= EXTRACT TO READ =
Now, the original series is obtained as:

$$ x_{i,j}^{k} = S_{x,j}^{k} y_{i,j}^{k} + \overline{x}_{j}^{k} \quad , k = 1, \ldots , n $$
(14)

Results and discussion

After developing the models, monthly sequences of 100 years flow data have been generated for each of the two rivers, namely Konar and Barakar. The statistical parameters of the models are estimated from thirty-seven years of observed flow through these two rivers. The generated series of the two rivers are compared with the corresponding observed series in terms of mean, standard deviation, coefficient of skewness of each month, serial correlation of successive months and cross-correlation between the flows in two rivers. The corresponding plots of comparisons are shown in Figs. 2, 3. 4 and 5 for Konar River with single-site model, in Figs. 6, 7, 8 and 9 for Barakar River with single-site model, in Fig. 10 for both Konar River and Barakar River with single-site model, in Figs. 11, 12, 13 and 14 for Konar River with multi-site model, in Figs. 15, 16, 17 and 18 for Barakar River with multi-site model and in Fig. 19 for both Konar River and Barakar River with multi-site model.

Fig. 2
figure 2

Historical and generated monthly means of flows in Konar River (single-site model)

Fig. 3
figure 3

Historical and generated monthly standard deviations of flows in Konar River (single-site model)

Fig. 4
figure 4

Historical and generated monthly skewness coefficients of flows in Konar River (single-site model)

Fig. 5
figure 5

Historical and generated monthly serial correlations of flows in Konar River (single-site model)

Fig. 6
figure 6

Historical and generated monthly means of flows in Barakar River (single-site model)

Fig. 7
figure 7

Historical and generated monthly standard deviations of flows in Barakar River (single-site model)

Fig. 8
figure 8

Historical and generated monthly skewness coefficients of flows in Barakar River (single-site model)

Fig. 9
figure 9

Historical and generated monthly serial correlations of flows in Barakar River (single-site model)

Fig. 10
figure 10

Historical and generated monthly cross-correlations of flows in Konar and Barakar (single-site model)

Fig. 11
figure 11

Historical and generated monthly means of flows in Konar River (multi-site model)

Fig. 12
figure 12

Historical and generated monthly standard deviations of flows in Konar River (multi-site model)

Fig. 13
figure 13

Historical and generated monthly skewness coefficients of flows in Konar River (multi-site model)

= TASK DIRECTIONS =
Answer the following questions from the text on river flow models above.
1. From how many years of observed flow are the statistical parameters of the models estimated?
2. Which figure presents the monthly skewness coefficients of flows in the Barakar River for the single-site model?
3. According to its caption, what does Fig. 12 show?

= EXERCISE DATA =
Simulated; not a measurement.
{"formula": "Sc2BiO", "space_group": "P4/nmm", "property": "relaxed structure and formation energy", "method": {"name": "r²SCAN", "program": "our DFT code", "known_error": "On compounds other than oxides and halides in our tests, it missed measured formation enthalpies by 0.06 eV per atom and volumes by 1.6% on average. Its competing phases and elements may have used one too. Put on one zero, their energies agreed within 0.13 meV per atom in nine of ten, but about one magnetic run in fifty ended in another state."}, "notes": ["A learned potential took the relaxation's first steps, and DFT finished it. No distortion of lower symmetry was looked for, except any that an order of spins or orbitals brings, so the crystal may be unstable against one.", "The values with spin–orbit coupling rest on a further run, with no atom moved. All the others leave it out. In our tests on six compounds, our DFT code and VASP differed by 0.01 eV per atom on average in the coupling's effect on the formation energy.", "The hull is built from a list of measured and predicted phases of these elements, in the same method. Most of those were relaxed by a learned potential and then loosely by DFT, which in a few left the potential's cell as it was.", "In our tests the cohesive energies of 22 transition metals missed by 0.4 eV per atom on average, and a compound carries its elements' errors in proportion.", "Without spin–orbit coupling, which lowers free atoms of Tl, Pb, Bi and Po, the cohesive energy is too high.", "The states at the Fermi level are averaged over about 0.1 eV.", "A label such as Sc1 counts that element's sites, in the structure's order.", "The formation energy is relative to hcp Sc (ferromagnetic in r²SCAN, unlike the real metal; the moments lower it by about 40 meV per atom), rhombohedral Bi and O₂ molecules.", "Our list of phases has no other structure of this formula, so none was compared."], "structure": {"origin_choice": 2, "cell": {"a": 4.22, "c": 8.418}, "sites": [["Sc", "2a", 0.75, 0.25, 0], ["Sc", "2c", 0.25, 0.25, 0.3259], ["Bi", "2c", 0.25, 0.25, 0.6864], ["O", "2c", 0.25, 0.25, 0.0677]], "relaxed_in": "r²SCAN", "before_relaxation": {"source": "a calculated one from the Alexandria database", "space_group": "P4/nmm", "origin_choice": 2, "cell": {"a": 4.254, "c": 8.449}, "sites": [["Sc", "2a", 0.75, 0.25, 0], ["Sc", "2c", 0.25, 0.25, 0.3251], ["Bi", "2c", 0.25, 0.25, 0.6864], ["O", "2c", 0.25, 0.25, 0.0667]]}}, "values": {"formation_energy_eV_per_atom": -2.004, "energy_above_hull_meV_per_atom": 52, "cohesive_energy_eV_per_atom": 5.3, "band_gap_eV": 0.0, "states_at_fermi_level_per_eV_per_atom": 0.46, "unenhanced_sommerfeld_coefficient_mJ_per_K2_per_mol_of_atoms": 1.08, "density_g_per_cm3": 6.97, "volume_Å3_per_atom": 18.74, "magnetic_order": "none", "formation_energy_with_spin_orbit_eV_per_atom": -1.986, "band_gap_with_spin_orbit_eV": 0.0, "states_at_fermi_level_with_spin_orbit_per_eV_per_atom": 0.47, "dimensions_of_bonding": 3, "is_polar": false, "nearest_neighbours_Å": {"Sc–O": 2.17, "Sc–Bi": 2.99}, "neighbours": {"Sc1": "4 O at 2.19 Å, 8 Sc (4 at 2.98 and 4 at 3.46 Å) and 4 Bi at 3.38 Å", "Sc2": "1 O at 2.17 Å, 5 Bi (4 at 2.99 and 1 at 3.03 Å) and 4 Sc at 3.46 Å", "Bi": "9 Sc (4 at 2.99, 1 at 3.03 and 4 at 3.38 Å)", "O": "5 Sc (1 at 2.17 and 4 at 2.19 Å) [OSc₅ square pyramid]"}, "lowest_mixture_of_other_formulas": [{"formula": "Sc2O3", "space_group": "Ia-3", "share_of_atoms": 0.417, "formation_energy_eV_per_atom": -3.857, "structure_is_from": "the Materials Project"}, {"formula": "Sc5Bi3", "space_group": "Pnma", "share_of_atoms": 0.333, "formation_energy_eV_per_atom": -0.711, "structure_is_from": "the Materials Project"}, {"formula": "ScBi", "space_group": "P6_3/mmc", "share_of_atoms": 0.25, "formation_energy_eV_per_atom": -0.85, "structure_is_from": "our own calculations"}], "energy_above_that_mixture_meV_per_atom": 52}, "notes_on_the_results": {"notes": ["The relaxed crystal is itself among the listed phases, one from Alexandria.", "No lower state came from starting with parallel spins. The first, coarse run had moments, which died in the relaxation."]}, "run_times": {"relaxation_and_ground_state": ["The learned potential PET-MAD, first guess at the structure, which DFT may not use (8 atoms): 16 s on 4 vCPUs (Intel Xeon).", "Our DFT code, r²SCAN single point, 5 runs (8 atoms): from 9 s (64 k-points, spin-polarised) to 11 s (216 k-points, spin-polarised, light settings) on 4 vCPUs, summing to 52 s.", "Our DFT code, r²SCAN relaxation, 2 runs (8 atoms, 294 k-points, spin-polarised, 5 steps): 10 to 11 s each on 16 vCPUs (AMD EPYC).", "Our DFT code, r²SCAN single point with band energies (8 atoms, 294 k-points, bands at 158 k-points): 15 s on 4 vCPUs (AMD EPYC).", "Our DFT code, r²SCAN single point with density of states (8 atoms, 128 k-points, 1,024-point k-mesh for the density of states): 9 s on 4 vCPUs (AMD EPYC).", "Our DFT code, r²SCAN+SOC single point with density of states (8 atoms, 128 k-points, 1,024-point k-mesh for the density of states): 12 s on 16 vCPUs (AMD EPYC).", "Together these used 15 vCPU-minutes."]}}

= SOLUTION =
1. Thirty-seven years.
2. Fig. 8.
3. Historical and generated monthly standard deviations of flows in the Konar River for the multi-site model.